Dismissing the palatial home built by friends of Ronald Reagan as a “Taj Mahal,” he suggested, perhaps only half in jest, that it be turned into a halfway house for reformed lobbyists.

The lowest point in mansion lore probably came in January 1983, when Deukemejian, a Republican who had just been elected governor of California, wound up spending his first weeks in office at a downtown Holiday Inn, the Taj Mahal having been sold out from under him by a Democratic Legislature.

The current governor, Pete Wilson, lives in a suburban-style ranch house surrounded by eucalyptus and juniper, owned by the Governor’s Residence Foundation, a private group with Republican ties, with maintenance and operating costs covered by the state.

It is a house “like thousands of other ranch houses in California,” observed Doug Willis, a California political writer, but because of the state’s budget crisis, “building a new one would have all the wrong symbolism.”
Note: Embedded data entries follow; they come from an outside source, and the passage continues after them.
Estimates from a network trained on simulations for materials that may not exist.

Formula	Space group	Functional	Cohesive energy with spin-orbit coupling [eV/atom]
Fe9Al2Mn8Si3	Cm	ML-r²SCAN	4.1
Ni5Hf2Ge	Pbam	ML-r²SCAN	5.3
Cu14Ni9SbAu14	C2/m	ML-r²SCAN	3.9
YIn3SnPd2Au6	Pmm2	ML-r²SCAN	3.8
NaTaPd4	C2/m	ML-r²SCAN	4.5
FrLi2PS4	Cm	ML-r²SCAN	3.5
Pt8Ru3Sn8Ni2Fe9	I-4m2	ML-r²SCAN	4.7
Mo5W2	R-3m	ML-r²SCAN	6.2
Mo2CaO4	I-4m2	ML-r²SCAN	5.7
TiAlLi2Te4	I-42m	ML-r2SCAN+rVV10	3.4
BaPd3	R-3m	ML-r²SCAN	4.1
Y4Pt2Sn5	P2/m	ML-r²SCAN	4.7
La2Ni4CuSn3	P-4m2	ML-r²SCAN	4.4
Cu2ZnGeTe3S	Cm	ML-r2SCAN+rVV10	3.2
Pt8In4Zn3Mn	P-6m2	ML-r²SCAN	4.1
Nb9CeSi3S12	I4mm	ML-r2SCAN+rVV10	5.8
Ga2Pd2Rh	P-3m1	ML-r²SCAN	4.4
AuAl5Si4	P3	ML-r²SCAN	4.0
FeMn3Se8N8	C2/m	ML-r2SCAN+rVV10	3.8
Mo2RhIr	Pmm2	ML-r²SCAN	6.1
Sb4PdAgCu2	R-3m	ML-r²SCAN	3.1
In3OsBa2Sb4	P-4m2	ML-r²SCAN	3.3
Rh4GeIr2Zn	R-3m	ML-r²SCAN	5.1
Au4PdIr3CuGa3La4	P-4m2	ML-r²SCAN	4.8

| Formula | Symmetry | System | Theory | Remark | E_vac − E_VBM [eV] |
|---|---|---|---|---|---|
| (112̄0) ordered CdSe₀.₂₅S₀.₇₅ surface | R3m | - | ML-r²SCAN | - | 6.12 |
| (131) LiLa₄AlO₈ surface | Cmmm | - | ML-r²SCAN | - | 5.60 |
| AgRhS2 | P21/m | (001) surface | ML-r²SCAN | - | 4.90 |
| (011̄2) PtCdI₆ surface | R3̄ | - | ML-r2SCAN+rVV10 | - | 6.22 |
| (110) CsNiThSe₃ surface | P1̄ | - | ML-r²SCAN | - | 3.53 |
| LiURuO6 | P-31c | (10-11) surface | ML-r²SCAN | - | 6.37 |
| GaMo4Te4S4 | F-43m | (110) surface | ML-r²SCAN | - | 5.03 |
| (101) LuFe₂CrO₆ surface | P1 | - | ML-r²SCAN | - | 4.91 |
| (100) B₅H₂₈C₂₀ surface | Pmna | - | ML-r2SCAN+rVV10 | - | 4.49 |
| LiIn2AlSb2Te2 | P-4m2 | (113) surface | ML-r2SCAN+rVV10 | - | 5.12 |
| (010) MgAl₂SnN₄ surface | Pc | - | ML-r2SCAN+rVV10 | - | 5.17 |
| (001) KNa₃Li₁₂Ti₄O₁₆ surface | I4/m | - | ML-r²SCAN | - | 4.73 |
| (130) Tl₃C₃Cl₂ surface | Cmcm | - | ML-r²SCAN | - | 4.57 |
| ThHgTe2 | R-3m | (0001) surface | ML-r2SCAN+rVV10 | - | 5.46 |
| (101) magnesium silicon nitride surface | I4̄2d | - | ML-r2SCAN+rVV10 | - | 4.32 |
| (111) RbAgCdTe₂ surface | I4̄m2 | - | ML-r²SCAN | - | 4.39 |
| AgSrBiMoO6 | P21/m | (150) surface | ML-r²SCAN | - | 5.61 |
| (001) barium oxide surface | I4/m | - | ML-r2SCAN+rVV10 | - | 3.05 |
| (100) ScLaAl₂O₆ surface | P2₁/m | - | ML-r²SCAN | - | 6.11 |
| (0001) RaSc(BiO₃)F₂ surface | P6̄2c | - | ML-r²SCAN | - | 4.72 |
| (100) copper sulfate surface | Cmcm | - | ML-r²SCAN | - | 7.96 |
| (100) Ba₄TiAs₄ surface | P2₁/c | - | ML-r²SCAN | - | 3.07 |
| (101̄0) La₄VOSe₆ surface | P6₃mc | - | ML-r²SCAN | - | 4.80 |
| (101̄) Nd₂Cu₃SbTe₂S₄ surface | P1̄ | - | ML-r²SCAN | 4f levels left out | 4.85 |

Tinkering with an old one does too, as Hilda Mae Snoops found out when she set about remodeling the historic governor’s residence in Annapolis, Md., sending the political dust bunnies flying.

Snoops, the longtime companion of Gov. William Donald Schaefer, spent $1.9 million between 1987 and 1991 in repair and redecoration of the mansion-adding things like a 12-foot-high three-tiered bronze fountain decorated with Maryland flora and fauna-and shocked critics by threatening to sell off antique rugs because they had holes in them.

Critics disparaged the beige paint and silky wall coverings, calling her taste “blue, bland and boring,” preferring the historically correct restoration carried out by the previous First Lady, Patricia Hughes.

Zelig Robinson, a lawyer for the Governor’s Mansion Foundation, a group that paid for part of the redecoration, summed it all up: “A lot of people had taste different from Hilda Mae Snoops.”

At her first Annapolis news conference this month, Frances Glendening, the First Lady-to-be, demonstrated that she had learned her lesson: She would not extensively redecorate the mansion, she said, and would dutifully practice historic preservation.